Using the case summary of Niskey v. Nielsen, answer these short questions.
(a) What is the civil action number?
(b) Under which two rules did the defendant move to dismiss?
(c) Which case is listed under "Key Cases Cited"?

* **Excerpt provided**
┄┄┄┄┄┄┄┄┄┄
Niskey v. Nielsen
Civil Action No. 2018-3044
| D.D.C. | Oct 28, 2019Background:
- Plaintiff Lawrence Niskey, an African American former DHS employee, challenges suspension, security‑clearance revocation, termination, and denial of retirement/pension benefits.
- Niskey appealed his termination to the MSPB (initially focused on procedural errors); ALJ and the Board affirmed the removal; he later pursued EEO counseling and filed a formal EEO complaint alleging race discrimination and retaliation.
- Niskey previously sued in this district alleging discrimination, retaliation, and agency violations; the district court dismissed for failure to exhaust administrative remedies and the D.C. Circuit affirmed; certiorari was denied.
- In this new action Niskey alleges APA claims, Fifth Amendment due‑process claims, and renewed Title VII discrimination/retaliation and hostile‑work‑environment theories, seeking back pay, benefits, damages, reinstatement, and fees.
- Defendant (Acting DHS Secretary) moved to dismiss under Fed. R. Civ. P. 12(b)(6) for res judicata and under 12(b)(1) for lack of subject‑matter jurisdiction as to the due‑process claims, arguing CSRA and Title VII provide exclusive remedies.
- The Court granted the motion: it held Niskey’s claims are barred by claim and issue preclusion and that the Court lacks jurisdiction over the due‑process claim because the CSRA/Title VII regimes are the exclusive avenues for such federal employee claims.
Issues:
| Issue | Plaintiff's Argument | Defendant's Argument | Held |
|---|---|---|---|
| Claim preclusion (res judicata) — same cause of action? | Niskey says new theories (APA, constitutional) distinguish this suit. | Defendant says claims arise from the same nucleus of facts previously litigated and could have been raised earlier. | Court: barred by claim preclusion; new theories on old facts cannot evade preclusion. |
| Issue preclusion — exhaustion ruled previously? | Niskey contends prior dismissal was jurisdictional or not on the merits. | Defendant: prior courts decided exhaustion; issue preclusion applies. | Court: issue preclusion applies; exhaustion was litigated and decided; no unfairness in preclusion. |
| Whether APA/constitutional claims are independently reviewable now | Niskey argues APA review and due‑process claims were not previously adjudicated. | Defendant contends the CSRA/Title VII frameworks provide exclusive remedies for employment disputes. | Court: APA/constitutional theories arising from same facts are barred by res judicata; due‑process claim lacks jurisdiction. |
| Subject‑matter jurisdiction over due‑process claim | Niskey alleges Fifth Amendment violations during removal. | Defendant argues CSRA and Title VII are exclusive remedies for federal employment disputes. | Court: lacks jurisdiction over due‑process claim; CSRA/Title VII are exclusive. |
Key Cases Cited
- Niskey v. Johnson, 69 F. Supp. 3d 270 (D.D.C. 2014) (prior district‑court decision dismissing Niskey’s earlier suit)
┄┄┄┄┄┄┄┄┄┄
* **Extracted information**
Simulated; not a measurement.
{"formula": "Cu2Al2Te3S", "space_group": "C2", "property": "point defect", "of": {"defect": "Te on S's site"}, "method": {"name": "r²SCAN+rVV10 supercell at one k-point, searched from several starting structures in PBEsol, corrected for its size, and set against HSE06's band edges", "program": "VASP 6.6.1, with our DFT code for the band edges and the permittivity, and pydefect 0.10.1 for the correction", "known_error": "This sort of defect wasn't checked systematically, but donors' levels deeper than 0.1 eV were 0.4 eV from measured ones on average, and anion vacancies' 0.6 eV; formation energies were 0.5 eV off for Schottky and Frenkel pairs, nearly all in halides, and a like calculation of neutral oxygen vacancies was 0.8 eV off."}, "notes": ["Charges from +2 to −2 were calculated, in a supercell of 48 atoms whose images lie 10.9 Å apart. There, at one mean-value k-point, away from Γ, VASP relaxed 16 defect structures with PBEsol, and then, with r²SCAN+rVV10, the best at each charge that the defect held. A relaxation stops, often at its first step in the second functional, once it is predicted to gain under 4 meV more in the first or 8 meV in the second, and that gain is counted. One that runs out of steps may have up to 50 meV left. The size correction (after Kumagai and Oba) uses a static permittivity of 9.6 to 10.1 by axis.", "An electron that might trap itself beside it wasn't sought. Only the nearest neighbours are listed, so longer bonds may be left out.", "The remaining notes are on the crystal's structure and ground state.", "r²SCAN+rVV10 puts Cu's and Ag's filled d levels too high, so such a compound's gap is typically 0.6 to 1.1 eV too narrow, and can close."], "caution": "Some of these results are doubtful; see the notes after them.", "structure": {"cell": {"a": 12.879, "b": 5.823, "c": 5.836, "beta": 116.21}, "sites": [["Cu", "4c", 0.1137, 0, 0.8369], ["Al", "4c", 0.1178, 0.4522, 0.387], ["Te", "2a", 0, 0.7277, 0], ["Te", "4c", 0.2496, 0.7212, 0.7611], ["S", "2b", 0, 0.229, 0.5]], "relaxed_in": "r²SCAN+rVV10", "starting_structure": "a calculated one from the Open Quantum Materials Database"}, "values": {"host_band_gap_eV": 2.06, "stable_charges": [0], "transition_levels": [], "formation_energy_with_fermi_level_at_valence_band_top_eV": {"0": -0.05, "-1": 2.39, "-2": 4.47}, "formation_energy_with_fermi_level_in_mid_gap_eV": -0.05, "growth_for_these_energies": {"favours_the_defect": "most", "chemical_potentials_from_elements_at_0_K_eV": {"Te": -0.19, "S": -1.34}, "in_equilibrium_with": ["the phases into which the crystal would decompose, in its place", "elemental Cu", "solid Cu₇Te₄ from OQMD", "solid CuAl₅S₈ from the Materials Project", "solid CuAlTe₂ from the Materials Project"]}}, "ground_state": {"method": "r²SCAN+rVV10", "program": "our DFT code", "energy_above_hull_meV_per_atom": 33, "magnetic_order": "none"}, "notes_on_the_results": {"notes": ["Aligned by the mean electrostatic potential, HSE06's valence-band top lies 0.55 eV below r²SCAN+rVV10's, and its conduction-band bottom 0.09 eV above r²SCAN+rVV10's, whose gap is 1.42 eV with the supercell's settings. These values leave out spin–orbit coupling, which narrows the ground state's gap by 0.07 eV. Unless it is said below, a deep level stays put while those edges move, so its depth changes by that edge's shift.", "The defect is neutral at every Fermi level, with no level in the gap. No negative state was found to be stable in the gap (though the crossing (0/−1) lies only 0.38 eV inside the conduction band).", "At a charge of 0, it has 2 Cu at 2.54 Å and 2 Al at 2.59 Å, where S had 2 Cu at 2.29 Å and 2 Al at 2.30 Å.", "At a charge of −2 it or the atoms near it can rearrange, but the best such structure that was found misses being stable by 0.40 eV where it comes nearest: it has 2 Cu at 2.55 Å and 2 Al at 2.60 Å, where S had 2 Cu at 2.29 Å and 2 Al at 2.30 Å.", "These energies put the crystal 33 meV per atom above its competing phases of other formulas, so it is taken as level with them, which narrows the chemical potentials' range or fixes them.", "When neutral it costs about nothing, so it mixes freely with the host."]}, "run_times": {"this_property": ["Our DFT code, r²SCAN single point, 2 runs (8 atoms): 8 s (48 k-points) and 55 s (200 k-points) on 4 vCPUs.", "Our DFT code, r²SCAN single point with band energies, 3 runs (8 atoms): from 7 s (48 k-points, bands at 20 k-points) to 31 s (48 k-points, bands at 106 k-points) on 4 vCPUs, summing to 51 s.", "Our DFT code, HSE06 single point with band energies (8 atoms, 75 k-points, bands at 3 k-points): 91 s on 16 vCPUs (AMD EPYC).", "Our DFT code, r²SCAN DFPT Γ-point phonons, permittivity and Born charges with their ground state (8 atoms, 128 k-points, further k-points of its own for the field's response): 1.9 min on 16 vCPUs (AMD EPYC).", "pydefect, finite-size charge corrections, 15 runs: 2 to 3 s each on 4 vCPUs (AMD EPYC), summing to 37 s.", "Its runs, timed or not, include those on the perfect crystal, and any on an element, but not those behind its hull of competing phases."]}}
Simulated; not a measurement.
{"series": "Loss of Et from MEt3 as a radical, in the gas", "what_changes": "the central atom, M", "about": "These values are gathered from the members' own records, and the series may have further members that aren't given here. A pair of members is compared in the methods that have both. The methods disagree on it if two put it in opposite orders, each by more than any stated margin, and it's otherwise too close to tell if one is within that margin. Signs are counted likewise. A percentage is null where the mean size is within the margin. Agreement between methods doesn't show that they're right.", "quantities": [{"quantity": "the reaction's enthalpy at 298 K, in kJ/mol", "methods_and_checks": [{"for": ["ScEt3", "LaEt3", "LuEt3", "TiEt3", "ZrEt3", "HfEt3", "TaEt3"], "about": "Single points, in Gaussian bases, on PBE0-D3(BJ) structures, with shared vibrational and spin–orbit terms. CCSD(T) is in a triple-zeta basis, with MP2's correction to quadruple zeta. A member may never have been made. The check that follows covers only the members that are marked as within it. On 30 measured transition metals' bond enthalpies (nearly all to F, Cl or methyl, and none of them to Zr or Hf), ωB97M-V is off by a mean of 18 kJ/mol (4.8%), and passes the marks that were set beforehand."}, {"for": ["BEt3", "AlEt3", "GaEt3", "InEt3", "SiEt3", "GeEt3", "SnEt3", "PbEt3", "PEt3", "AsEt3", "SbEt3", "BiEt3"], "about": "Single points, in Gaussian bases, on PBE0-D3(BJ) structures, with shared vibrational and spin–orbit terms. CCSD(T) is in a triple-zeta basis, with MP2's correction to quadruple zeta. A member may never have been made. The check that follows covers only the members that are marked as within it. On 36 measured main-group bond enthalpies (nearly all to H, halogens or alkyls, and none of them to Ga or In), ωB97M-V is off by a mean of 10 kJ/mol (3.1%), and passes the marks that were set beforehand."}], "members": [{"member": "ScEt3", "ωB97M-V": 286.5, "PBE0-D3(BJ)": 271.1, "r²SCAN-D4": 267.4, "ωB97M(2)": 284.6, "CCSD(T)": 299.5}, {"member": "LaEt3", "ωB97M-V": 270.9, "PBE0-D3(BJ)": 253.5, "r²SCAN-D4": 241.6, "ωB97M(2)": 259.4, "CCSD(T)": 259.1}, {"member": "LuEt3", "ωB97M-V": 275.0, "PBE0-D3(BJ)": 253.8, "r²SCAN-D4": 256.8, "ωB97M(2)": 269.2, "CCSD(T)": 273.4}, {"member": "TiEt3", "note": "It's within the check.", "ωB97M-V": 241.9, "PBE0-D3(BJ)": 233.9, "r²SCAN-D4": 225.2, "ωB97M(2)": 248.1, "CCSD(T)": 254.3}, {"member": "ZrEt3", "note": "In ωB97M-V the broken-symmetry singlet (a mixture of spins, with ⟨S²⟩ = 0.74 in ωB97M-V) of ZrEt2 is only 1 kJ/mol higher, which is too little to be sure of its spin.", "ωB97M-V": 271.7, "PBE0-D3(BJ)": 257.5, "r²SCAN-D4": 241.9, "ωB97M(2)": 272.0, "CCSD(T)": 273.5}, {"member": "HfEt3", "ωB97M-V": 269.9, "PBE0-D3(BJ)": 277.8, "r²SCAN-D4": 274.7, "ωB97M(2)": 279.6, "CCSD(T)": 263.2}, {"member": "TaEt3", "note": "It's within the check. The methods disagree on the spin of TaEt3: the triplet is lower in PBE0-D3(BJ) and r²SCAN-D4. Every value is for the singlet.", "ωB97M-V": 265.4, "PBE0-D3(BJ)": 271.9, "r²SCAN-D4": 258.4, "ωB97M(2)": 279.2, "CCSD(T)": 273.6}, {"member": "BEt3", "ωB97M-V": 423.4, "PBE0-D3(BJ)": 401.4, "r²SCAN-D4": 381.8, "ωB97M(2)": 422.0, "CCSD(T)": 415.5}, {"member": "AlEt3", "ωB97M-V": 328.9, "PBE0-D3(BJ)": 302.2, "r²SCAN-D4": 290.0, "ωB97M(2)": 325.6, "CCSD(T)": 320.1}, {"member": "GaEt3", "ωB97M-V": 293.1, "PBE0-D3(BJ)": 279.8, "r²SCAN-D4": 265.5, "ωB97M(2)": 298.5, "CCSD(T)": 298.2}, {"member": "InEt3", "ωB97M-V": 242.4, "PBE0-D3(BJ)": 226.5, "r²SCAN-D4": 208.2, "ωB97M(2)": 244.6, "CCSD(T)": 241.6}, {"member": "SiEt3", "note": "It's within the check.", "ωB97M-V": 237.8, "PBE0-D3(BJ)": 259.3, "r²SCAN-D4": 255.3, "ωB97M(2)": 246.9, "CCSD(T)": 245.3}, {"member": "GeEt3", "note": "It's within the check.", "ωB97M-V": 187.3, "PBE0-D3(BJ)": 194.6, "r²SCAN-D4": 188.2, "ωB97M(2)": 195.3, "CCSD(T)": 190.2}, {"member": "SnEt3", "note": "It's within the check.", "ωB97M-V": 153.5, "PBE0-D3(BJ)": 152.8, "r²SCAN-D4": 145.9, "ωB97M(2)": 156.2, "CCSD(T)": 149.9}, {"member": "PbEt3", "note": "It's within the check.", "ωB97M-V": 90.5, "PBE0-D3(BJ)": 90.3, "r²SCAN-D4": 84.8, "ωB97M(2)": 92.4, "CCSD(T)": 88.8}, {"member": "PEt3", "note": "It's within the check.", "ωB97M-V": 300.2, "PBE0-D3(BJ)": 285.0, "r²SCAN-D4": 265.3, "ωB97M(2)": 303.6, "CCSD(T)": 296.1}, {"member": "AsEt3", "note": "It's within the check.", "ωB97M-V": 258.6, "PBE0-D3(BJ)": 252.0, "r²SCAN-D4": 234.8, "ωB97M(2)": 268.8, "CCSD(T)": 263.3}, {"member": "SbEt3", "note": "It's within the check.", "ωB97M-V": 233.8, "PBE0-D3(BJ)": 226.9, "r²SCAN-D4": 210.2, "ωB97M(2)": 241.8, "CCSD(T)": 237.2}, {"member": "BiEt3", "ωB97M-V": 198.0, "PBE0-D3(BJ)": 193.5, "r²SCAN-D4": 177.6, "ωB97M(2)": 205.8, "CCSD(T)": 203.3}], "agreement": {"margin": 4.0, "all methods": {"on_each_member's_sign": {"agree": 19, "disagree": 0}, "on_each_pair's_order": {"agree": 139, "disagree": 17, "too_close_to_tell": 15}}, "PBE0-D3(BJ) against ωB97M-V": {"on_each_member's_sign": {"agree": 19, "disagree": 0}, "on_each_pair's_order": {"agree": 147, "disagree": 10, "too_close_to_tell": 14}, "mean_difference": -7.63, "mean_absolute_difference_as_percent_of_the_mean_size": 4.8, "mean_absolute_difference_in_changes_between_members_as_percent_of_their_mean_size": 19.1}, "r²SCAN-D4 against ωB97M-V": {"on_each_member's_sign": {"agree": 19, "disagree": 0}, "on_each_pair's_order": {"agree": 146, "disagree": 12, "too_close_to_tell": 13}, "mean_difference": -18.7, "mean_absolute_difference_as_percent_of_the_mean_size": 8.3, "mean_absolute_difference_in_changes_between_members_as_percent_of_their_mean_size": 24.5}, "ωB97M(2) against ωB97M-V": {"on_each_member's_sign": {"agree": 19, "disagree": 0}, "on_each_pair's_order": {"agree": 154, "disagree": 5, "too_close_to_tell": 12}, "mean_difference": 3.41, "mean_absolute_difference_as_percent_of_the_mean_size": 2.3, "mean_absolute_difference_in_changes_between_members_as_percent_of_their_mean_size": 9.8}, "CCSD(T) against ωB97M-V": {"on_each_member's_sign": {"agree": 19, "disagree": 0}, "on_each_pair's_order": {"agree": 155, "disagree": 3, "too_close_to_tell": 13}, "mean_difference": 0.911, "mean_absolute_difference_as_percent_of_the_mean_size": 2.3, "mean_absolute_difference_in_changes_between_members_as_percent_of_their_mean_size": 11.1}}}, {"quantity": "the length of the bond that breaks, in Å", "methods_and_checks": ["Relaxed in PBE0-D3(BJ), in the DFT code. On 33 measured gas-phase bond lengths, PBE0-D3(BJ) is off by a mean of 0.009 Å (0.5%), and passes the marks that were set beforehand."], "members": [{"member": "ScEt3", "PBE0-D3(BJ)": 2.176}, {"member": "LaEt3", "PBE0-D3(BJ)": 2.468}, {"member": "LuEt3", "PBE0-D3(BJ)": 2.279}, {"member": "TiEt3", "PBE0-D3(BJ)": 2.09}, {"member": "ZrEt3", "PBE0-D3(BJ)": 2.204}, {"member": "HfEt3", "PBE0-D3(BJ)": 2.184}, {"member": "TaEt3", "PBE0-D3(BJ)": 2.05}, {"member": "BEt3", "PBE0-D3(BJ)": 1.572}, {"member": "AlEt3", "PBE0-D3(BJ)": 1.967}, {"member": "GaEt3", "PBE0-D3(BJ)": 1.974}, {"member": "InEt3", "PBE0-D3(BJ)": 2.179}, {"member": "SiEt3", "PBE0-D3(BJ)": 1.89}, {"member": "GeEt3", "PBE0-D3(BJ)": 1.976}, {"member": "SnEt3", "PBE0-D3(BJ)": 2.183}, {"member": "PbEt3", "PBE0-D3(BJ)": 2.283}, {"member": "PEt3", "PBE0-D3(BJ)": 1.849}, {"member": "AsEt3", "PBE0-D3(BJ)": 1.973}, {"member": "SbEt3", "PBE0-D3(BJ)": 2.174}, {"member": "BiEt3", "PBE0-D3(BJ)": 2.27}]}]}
┄┄┄┄┄┄┄┄┄┄
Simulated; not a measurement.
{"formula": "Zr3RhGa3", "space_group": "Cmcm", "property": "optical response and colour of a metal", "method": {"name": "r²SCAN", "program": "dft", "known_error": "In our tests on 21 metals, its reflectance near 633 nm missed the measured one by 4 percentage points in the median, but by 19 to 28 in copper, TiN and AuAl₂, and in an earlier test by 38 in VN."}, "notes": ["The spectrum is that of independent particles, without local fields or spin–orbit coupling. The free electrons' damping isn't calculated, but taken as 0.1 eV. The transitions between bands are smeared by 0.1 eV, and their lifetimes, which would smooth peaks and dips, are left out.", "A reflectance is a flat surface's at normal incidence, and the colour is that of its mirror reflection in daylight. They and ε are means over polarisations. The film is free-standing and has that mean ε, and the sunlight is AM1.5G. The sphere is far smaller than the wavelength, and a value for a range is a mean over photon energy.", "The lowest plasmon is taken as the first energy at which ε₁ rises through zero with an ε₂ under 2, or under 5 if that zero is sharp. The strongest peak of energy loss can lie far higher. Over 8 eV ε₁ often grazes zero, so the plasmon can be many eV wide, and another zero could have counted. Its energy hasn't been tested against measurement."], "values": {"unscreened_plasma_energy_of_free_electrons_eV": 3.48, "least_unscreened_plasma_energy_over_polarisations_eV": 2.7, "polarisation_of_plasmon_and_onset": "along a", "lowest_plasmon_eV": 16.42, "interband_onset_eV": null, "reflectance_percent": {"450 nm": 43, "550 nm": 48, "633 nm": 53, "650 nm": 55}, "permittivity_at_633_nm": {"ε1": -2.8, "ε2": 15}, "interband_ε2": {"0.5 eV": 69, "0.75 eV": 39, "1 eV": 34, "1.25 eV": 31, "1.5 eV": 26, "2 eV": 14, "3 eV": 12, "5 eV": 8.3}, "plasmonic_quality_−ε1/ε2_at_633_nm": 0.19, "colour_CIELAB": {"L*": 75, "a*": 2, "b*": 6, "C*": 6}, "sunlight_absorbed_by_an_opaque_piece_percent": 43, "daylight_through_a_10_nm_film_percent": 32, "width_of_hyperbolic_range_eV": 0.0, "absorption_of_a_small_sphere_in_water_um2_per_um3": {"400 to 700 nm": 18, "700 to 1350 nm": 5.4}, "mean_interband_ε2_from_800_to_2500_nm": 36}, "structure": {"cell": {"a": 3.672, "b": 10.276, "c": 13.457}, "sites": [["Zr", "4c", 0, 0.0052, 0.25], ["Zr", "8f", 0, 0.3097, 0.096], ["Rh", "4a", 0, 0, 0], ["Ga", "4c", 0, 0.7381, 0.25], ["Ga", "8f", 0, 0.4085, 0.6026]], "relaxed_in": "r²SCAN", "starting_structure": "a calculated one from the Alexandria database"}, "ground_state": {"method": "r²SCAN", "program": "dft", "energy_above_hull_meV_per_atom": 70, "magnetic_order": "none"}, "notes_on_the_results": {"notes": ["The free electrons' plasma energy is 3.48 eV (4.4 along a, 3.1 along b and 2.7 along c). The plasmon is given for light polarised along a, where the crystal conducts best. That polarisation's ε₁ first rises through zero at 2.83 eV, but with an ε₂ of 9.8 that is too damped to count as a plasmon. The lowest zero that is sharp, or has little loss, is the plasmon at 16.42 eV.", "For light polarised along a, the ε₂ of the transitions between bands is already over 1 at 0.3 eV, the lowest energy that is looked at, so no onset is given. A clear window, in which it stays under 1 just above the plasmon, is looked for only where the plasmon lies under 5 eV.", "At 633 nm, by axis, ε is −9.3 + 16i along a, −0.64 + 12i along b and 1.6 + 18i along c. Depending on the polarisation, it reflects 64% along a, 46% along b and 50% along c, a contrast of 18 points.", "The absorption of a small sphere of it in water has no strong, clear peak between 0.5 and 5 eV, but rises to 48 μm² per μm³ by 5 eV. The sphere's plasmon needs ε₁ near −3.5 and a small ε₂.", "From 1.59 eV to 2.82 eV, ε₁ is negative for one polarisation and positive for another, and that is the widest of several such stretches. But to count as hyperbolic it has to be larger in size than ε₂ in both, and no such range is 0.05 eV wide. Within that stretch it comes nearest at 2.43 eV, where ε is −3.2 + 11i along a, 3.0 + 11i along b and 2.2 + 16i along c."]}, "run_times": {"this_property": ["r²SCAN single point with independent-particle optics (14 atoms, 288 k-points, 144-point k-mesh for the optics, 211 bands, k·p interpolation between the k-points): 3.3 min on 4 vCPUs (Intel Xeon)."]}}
┄┄┄┄┄┄┄┄┄┄
* **Response**
(a) 2018-3044
(b) Fed. R. Civ. P. 12(b)(6) and 12(b)(1)
(c) Niskey v. Johnson, 69 F. Supp. 3d 270 (D.D.C. 2014)